A more demotic view of the place of music in Brazilian life is found in The Samba Within Me, a comprehensive introduction to the "samba schools" that are the essence of Brazil's legendary Carnival. It follows the preparations of the Mangueira school, in Rio's Maracana neighbourhood, which is renowned as one of the best and is certainly one of the oldest in the city.
The schools are not places of instruction but rather teams who vie to produce the most spectacular show at the pre-Lenten carnival which runs non-stop for several days.
The film uses a combination of street-level observation and talking heads to provide the best view of samba you could get without going to Carnival.
Brazil's dark political history has not attracted as much attention as the "dirty war" in Argentina or the excesses of the Pinochet regime in Chile, but the sobering The Day That Lasted 21 Years makes up for that. It analises in detail the role played by the Kennedy and Johnson administrations in the 60s in subverting and finally over throwing the popularly elected left-wing president Joao Goulart in 1964 in the name of containing the spread of communism.
Director Camilo Tavares obtained dozens of eye-popping declassified documents and gets good commentary from historians and political scientists to tell a sobering tale.
His formal tricksiness can be very irritating, particularly when he tampers with famous images for polemical effect but he shines a light on an dark chapter in the subcontinent's recent history.
The "big" film of the programme is a cracker: Bald Mountain is a modern western set in the real-life gold rush that occurred in the Amazon rainforest in the 1980s, it's a magnificently realised, if slightly formulaic, story of two men who set off to find their fortunes and find themselves corrupted in different ways.

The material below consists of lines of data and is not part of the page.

DFT results

PBEsol gives In2O5Sn (Cmcm) a calculated E_gap of 1.34 eV.

r2SCAN+rVV10 gives the MnPt2Sc (100) surface (I4/mmm) (film 6.1 angstroms in thickness) a calculated E_gap of 0.00 eV.

GW (G₀W₀@PBEsol) gives AgAl2In3Se8 (P-4) a calculated E_gap of 1.28 eV.

BEEF-vdW predicts that the NiSiV (010) surface (Pnma) (film 3.5 angstroms in thickness) has a calculated E_gap of 0.00 eV.

In experiments on bulk AsOYZn (P4/nmm), the band gap is 1.9 eV (optical). LDA predicts that the AsOYZn (11-20) surface (R-3m) (film 3.9 angstroms in thickness) has a calculated E_gap of 1.45 eV.

HSE06 gives the (110) surface of V10Co (C2/m) (7.7 Å film) a calculated E_gap of 0.00 eV.

PBEsol predicts that the (010) surface of IrRh2In3 (Cmmm) (6.6 Å film) has a calculated E_gap of 0.00 eV.

Measurements on Cu3Sn (phase not stated) find a band gap of 0 eV (a metal, no gap). HSE06 predicts that Cu3Sn (I4/mmm) has a calculated E_gap of 0.00 eV.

Calculated properties

compound & space group & case & functional & result & experiment \\
\hline
La$_4$AlS$_3$ & Pm$\bar{3}$m & - & DFT-r2SCAN & calculated energy band gap 0.0 eV & - \\
Y$_2$NF$_3$(201) surface & P$\bar{4}$m2 & - & DFT-r2SCAN & surface energy per unit area 0.9 J/m2 & - \\
DyMg & Pm-3m & - & DFT-r2SCAN & atomic volume 27 Å3/atom & volume = 27.13 Å³/atom (diffraction) \\
LiTa8Mo4N16 & P4/mmm & wavelength: 633, thickness: 10 & r²SCAN, from the optical spectrum & intraband plasma energy ħω_p 6.37 eV & - \\
CaNiCuP$_2$ & P4/nmm & - & anisotropic Eliashberg theory in r²SCAN & superconducting transition temperature from anisotropic Eliashberg theory with the r2SCAN functional 0.1 K & - \\
CuAlS$_2$ & P$\bar{4}$2c & - & PBEsol, with HSE06's band energies & product of the electron mobility and the 3/2 power of the relative DOS effective mass 78 cm²/(V s); electron mobility μ$_n$ parallel to c (tetragonal, trigonal or hexagonal symmetry) 570 cm²/(V s) & - \\
Ag$_4$Mn$_3$O$_8$ & R$\bar{3}$m & - & r²SCAN+U & mean free path at which the normalized cumulative κ$_{ph}$ reaches 0.5 at 300 K in r²SCAN+U BTE calculations 34.5 nm; relative weight of four-phonon processes in the scattering of heat-conducting phonons at 300 K (r2SCAN+U Boltzmann transport) 15.4 % & - \\
KZn4As2P & P4/mmm & - & DFT-r2SCAN & bulk modulus 40 GPa & - \\
CdZnTe$_2$ & R3m & temperature: 600, bands: hse06, carriers: holes, doping: 19 & phonons at Γ and the response to a field (r²SCAN) & static dielectric constant ε$_s$ (AMSET input) 10.9; ħω_po 22 meV & - \\
Pt$_6$Si$_5$(115) surface & P2$_1$/m & - & DFT-r2SCAN & surface energy per unit area 1.6 J/m2 & - \\
In2P3N7 & P-421m & temperature: 300 & DFT-r2SCAN & c-axis κ$_{lat}$ at 300 K from first-principles Boltzmann transport (r²SCAN) 1.49 W/m·K & - \\
ScHfNb$_2$N$_4$ & P$\bar{3}$m1 & - & DFT-r2SCAN & modulus of elasticity in shear 162 GPa; Young's modulus (Y) 408 GPa & - \\
CuZnO$_2$ & I$\bar{4}$2d & temperature: 300 & Boltzmann equation in PET-MAD, on a structure that the potential relaxed and DFT didn't & phonon ⟨Γ/ω⟩ at 300 K (MLIP, BTE) 11.59 % & - \\
CaTi$_2$Ge$_2$O$_9$ & R$\bar{3}$c & - & DFT-PBEsol & mass per unit volume 4.50 g/cm3; E$_{compound}$ − E$_{competing}$ phases 78 meV atom⁻¹ & - \\
sillenite-type Bi$_{12}$TiO$_{20}$ & - & - & DFT-r2SCAN & magnetization M 0.0 Bohr magnetons per atom & - \\
chalcopyrite BeSiN$_2$ & I$\bar{4}$2d & carriers: holes & a thermal average over PBEsol's bands (fitted to HSE06's, with spin-orbit coupling) & hole transport effective mass m*$_σ$ from HSE06 bands 1.098 m₀ & - \\
Sr$_2$AuSb & Fm$\bar{3}$m & temperature: 300, bands: hse06, carriers: electrons, doping: 19 & strained cells' stresses (r²SCAN+rVV10) & AMSET input longitudinal modulus 77 GPa & - \\
Na$_2$PbNiO$_4$ & C2/c & - & r²SCAN+U & modulus of elasticity in shear 58 GPa; Young's modulus (Y) 146 GPa & - \\
La$_4$Ga$_3$AlO$_{12}$ & P$\bar{1}$ & - & DFT-HSE06 & mass per unit volume 7.08 g/cm3; E$_{compound}$ − E$_{competing}$ phases 16 meV atom⁻¹ & - \\
MnAu$_3$(111) surface & Pm$\bar{3}$m & - & DFT-r2SCAN & work function φ 4.8 eV & - \\
Mg$_3$N$_2$ & P6$_3$/mmc & - & DFT-r2SCAN & modulus of elasticity in shear 80 GPa; Young's modulus (Y) 195 GPa & - \\
HBO2 & Pna21 & (110) surface & DFT-r2SCAN & surface energy per unit area 0.2 J/m2 & - \\
ThRe2SiC & Cmcm & - & DFT-r2SCAN & atomic volume 16 Å3/atom & - \\
AlTi2AsO8 & C222 & - & DFT-HSE06 & heat of formation -2.6 eV per atom & - \\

DFT results

r2SCAN+rVV10 gives CrF5 (C2/c) a maximum atom-resolved spin moment of 0.883 μB.
r2SCAN predicts that triclinic Cd2 Cu1 O8 P2 (No. 2) has a maximum atom-resolved spin moment of 0.703 μB.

Simulation summary

[r2SCAN] hexagonal F2 I1 K1 (P63/mmc), +1.5% biaxial strain parallel to (10-10): mean atomic volume = 26.2 Å^3/atom
[PBEsol] cubic calcium gallium oxide (Ca3GaO) (Pm-3m): N(E) within ~0.4 eV of EF = 0.574 states/eV per atom
[LDA] tetragonal Br2 Cl2 Cs2 Zn1 (I4/mmm): bulk modulus K = 25 GPa
[optB88-vdW] tetragonal B1 Hg2 Li1 Se4 (I-4), +3% biaxial strain parallel to (001), zero out-of-plane strain: E_strain = 12.84 meV per atom, average in-plane stress (σxx + σyy)/2 (tensile > 0) = 2.652 GPa
[HSE06] orthorhombic ordered Mg0.75Zn0.25O (Cmmm): computed bandgap energy = 5.28 eV
[DD-RSH-CAM] trigonal Cd5 Hg1 S1 Te5 (P3m1): computed direct band gap = 1.050 eV
[PBEsol] tetragonal B1 In1 N2 (P-4m2), ε_[001] = +3%, uniaxial: computed direct band gap = 0.550 eV
[MACE-MPA-0 (machine-learned potential)] tetragonal cesium indium telluride (CsInTe2) (I-4m2): mean atomic volume = 41.8 Å^3/atom; vs measured: CsInTe2 (C2/c): volume = 42.56 Å³/atom (293 K, diffraction)
[HSE06] orthorhombic lanthanum zinc silicide (LaZnSi) (Pmmm): N(E) within ~0.2 eV of EF = 0.525 states/eV per atom
[PET-OMAD-S (machine-learned potential)] cubic intermetallic MgLuScIn (F-43m): formation energy from the elements = -0.29 eV/atom
[PET-MAD-S 1.6 (machine-learned potential)] cubic barium gallium niobium oxide (Ba2GaNbO6) (Fm-3m): Hill shear modulus = 95.90 GPa, E_VRH = 239.8 GPa, elastic stiffness coefficient c11 = 255.8 GPa, elastic stiffness coefficient c12 = 112.5 GPa, elastic stiffness coefficient c44 = 116.6 GPa, ν_VRH = 0.251
[MACE-MPA-0 (machine-learned potential)] Pt2GeSi (Fm-3m): elastic stiffness coefficient c11 = 146.0 GPa, elastic stiffness coefficient c12 = 167.0 GPa, elastic stiffness coefficient c44 = -46.06 GPa
[HSE06@PBE] fluorite-type strontium chloride: computed bandgap energy = 6.69 eV; vs measured: band gap = 7.5 eV
[evGW0@r2SCAN] tetragonal lithium calcium nitride (LiCaN) (P42/mmc): computed direct band gap = 2.461 eV
[TASK] tetragonal zirconium diselenide (ZrSe2) (I-42d): computed bandgap energy = 2.46 eV; vs measured: ZrSe2 (P-3m1): band gap = 1.2 eV
[PBEsol] orthorhombic ordered LaBr2I0.5Cl0.5 (Amm2), under an applied pressure of 4 GPa: computed direct band gap = 2.228 eV
[HSE06] CdSe (Fm-3m), at 0.5 GPa (remark: doubtful): computed bandgap energy = 0.38 eV; vs measured: CdSe (phase not stated): band gap = 1.7 eV (n-type electrode)
[r2SCAN] cubic barium titanium tin oxide (Ba2TiSnO6) (Fm-3m), under an applied pressure of 1.5 GPa (remark: without LO-TO splitting): ω_max(Γ) = 768 cm^-1
[HSE06] monoclinic Br3 Ca1 P1 Zn2 (Pm): computed direct band gap = 2.883 eV
[r2SCAN] tetragonal gold gallium tin sulfide (AuGaSnS4) (I-4), constrained to the AgGaSnS4 lattice: computed bandgap energy = 1.15 eV
[PBEsol] tetragonal intermetallic MoFe3 (I4/mmm) (remark: doubtful): lowest optical phonon frequency at Γ (imaginary shown as negative) = 183.4 cm^-1
[MACE-MPA-0 (machine-learned potential)] rhombohedral Cd6 Mg1 Se5 Te2 (R3m): bulk modulus K = 38 GPa
[PBEsol] tetragonal ordered ZrCuGe0.5Si0.5As (P-4m2): mean atomic volume = 15.9 Å^3/atom
[HSE06] orthorhombic intermetallic TiPtAu2 (Cmcm): computed bandgap energy = 0.00 eV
Sc<sub>3</sub>HfAl<sub>2</sub>C<sub>2</sub> [P3m1, trigonal]
functional: SevenNet-l3i5 (machine-learned potential)
volume: 17.4 Å³/atom

Sb6S3Se2Te4 [Cm]
functional: r2SCAN+D3(BJ)
volume: 29.1 Å³/atom

AgZn<sub>2</sub>InSe<sub>4</sub> [I-42m, tetragonal]
functional: HSE06
volume: 25.6 Å³/atom

Fr<sub>2</sub>CsRbPt<sub>2</sub>H<sub>4</sub> [Amm2, orthorhombic]
functional: HISS
volume: 26.6 Å³/atom

MgCaO2 [R3m], at 4 GPa
functional: PET-OMAD-S (machine-learned potential)
volume: 14.0 Å³/atom

Hg<sub>2</sub>Mg<sub>2</sub>S<sub>3</sub>Se [Pmm2, orthorhombic]
functional: HSE06
volume: 25.1 Å³/atom

TiSn<sub>3</sub>Se<sub>8</sub> [P2/m, monoclinic]
functional: r2SCAN+D3(BJ)
volume: 25.3 Å³/atom

BaSrCdAs<sub>2</sub> [Cmc2<sub>1</sub>, orthorhombic]
functional: LDA
volume: 28.7 Å³/atom

LiCaCoH<sub>6</sub> [F-43m, cubic], -2% isotropic strain within the (110) plane
functional: r2SCAN
volume: 8.3 Å³/atom

Cd3Se2Te [P3m1]
functional: bond-order (force field)
volume: 29.6 Å³/atom

RbKNaSb [P6<sub>3</sub>mc, hexagonal]
functional: rSCAN
volume: 39.7 Å³/atom

TaV<sub>2</sub>MoO<sub>6</sub> [R3, rhombohedral]
functional: MS1
remark: doubtful
volume: 11.2 Å³/atom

Simulation summary

K6S2Se (space group I4/mmm)
functional: DD-RSH-CAM
computed energy gap: 4.50 eV

rhombohedral AlBiSbInO₆ (space group R3, #146), at 2 gigapascals
functional: evGW@r2SCAN
computed energy gap: 4.58 eV

tetragonal Ti₂VCN₂ (space group I4/mmm, #139), cell parameters taken from Ti₂HfCN₂
functional: DFT-PBEsol
computed energy gap: 0.00 eV

trigonal Sn₃SSe₃Te₂ (space group P3m1, #156), cell parameters taken from Pt₃SSe₃Te₂
functional: rVV10
computed energy gap: 0.00 eV

famatinite-type Cu₃AsSe₄, +4.5% shear, axes [110] and [001]
functional: DFT-PBEsol
computed energy gap: 0.00 eV
observed: unstrained Cu3AsSe4 (I-42m): band gap 0.88 eV (298 K)

monoclinic potassium sodium thallium iodide (KNaTl₂I₄) (space group P2/m, #10), ε_[100] = +1.5%, uniaxial
functional: revM11
computed energy gap: 7.67 eV

monoclinic La₃NOSe₂ (space group C2/m, #12)
functional: DFT-HSE06
computed energy gap: 2.69 eV

monoclinic N₂S₃O₂ (space group C2/c, #15), at 2 gigapascals
functional: r2SCAN+D3(BJ)-ATM
computed energy gap: 1.40 eV

tetragonal molybdenum chromium nitride (MoCrN) (space group P4/nmm, #129), cell parameters taken from NbCrN
functional: DFT-HSE06
computed energy gap: 0.00 eV

cubic intermetallic Ta₃Ru (space group Pm3̄n, #223), cell parameters taken from Mo₃Ru
functional: DFT-HSE06
computed energy gap: 0.00 eV

wurtzite BeO (space group P63mc)
functional: GW (G0W0 from HSE06)
computed energy gap: 11.04 eV
observed: band gap 10.5 eV (300 K, average over anisotropy)

trigonal TaWSi₂C₄ (space group P3m1, #156)
functional: BLYP
computed energy gap: 0.00 eV

cubic intermetallic ScHfIrCu (space group F4̄3m, #216)
functional: DFT-r2SCAN
computed energy gap: 0.00 eV

tetragonal lead indium tantalate (Pb₂InTaO₆) (space group P4/mmm, #123)
functional: DFT (LDA)
computed energy gap: 1.46 eV

tetragonal ordered Ga₀.₂Al₀.₈N (space group I4̄, #82)
functional: DFT-HSE06
computed energy gap: 4.59 eV

tetragonal intermetallic Pd₂InHf (space group P4/mmm, #123)
functional: DFT (LDA)
computed energy gap: 0.00 eV
observed: Pd2InHf (Heusler, Fm-3m): band gap 0 eV (a metal, no gap)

The gold rush, miles from the nearest road-end was famously celebrated as the biggest site of manual labour in history (at one time 100,000 worked there; the pyramids had a workforce of barely 4000) and director Heitor Dhalia does a magnificent job of depicting the mud-sodden life on the diggings and the brutally dangerous conditions in the frontier town that grew up nearby. It's well worth seeing.
At the other end of the spectrum is Elena, a heartfelt evocation of a woman's search - metaphorical and literal - for her lost sister. Less a documentary than a work of poetic imagination, it is probably the most intensely cinematic film on the programme and by some margin the most original and unusual of those I saw.
Also of interest:
• The return of Who Cares? which sold out several sessions last year. It's a film about social entrepreneurship billed as being for people who believe you can change the world.
FLA x FLU, which football fans will know stands for Flamengo and Fluminense, Brazil's biggest football clubs and perennial rivals. Just the thing to get you in the mood for the FIFA World Cup, which starts in June in (where else?) Brazil.
Until Sbornia Do Us Part, politically infused animation with a strong musical thread, of course.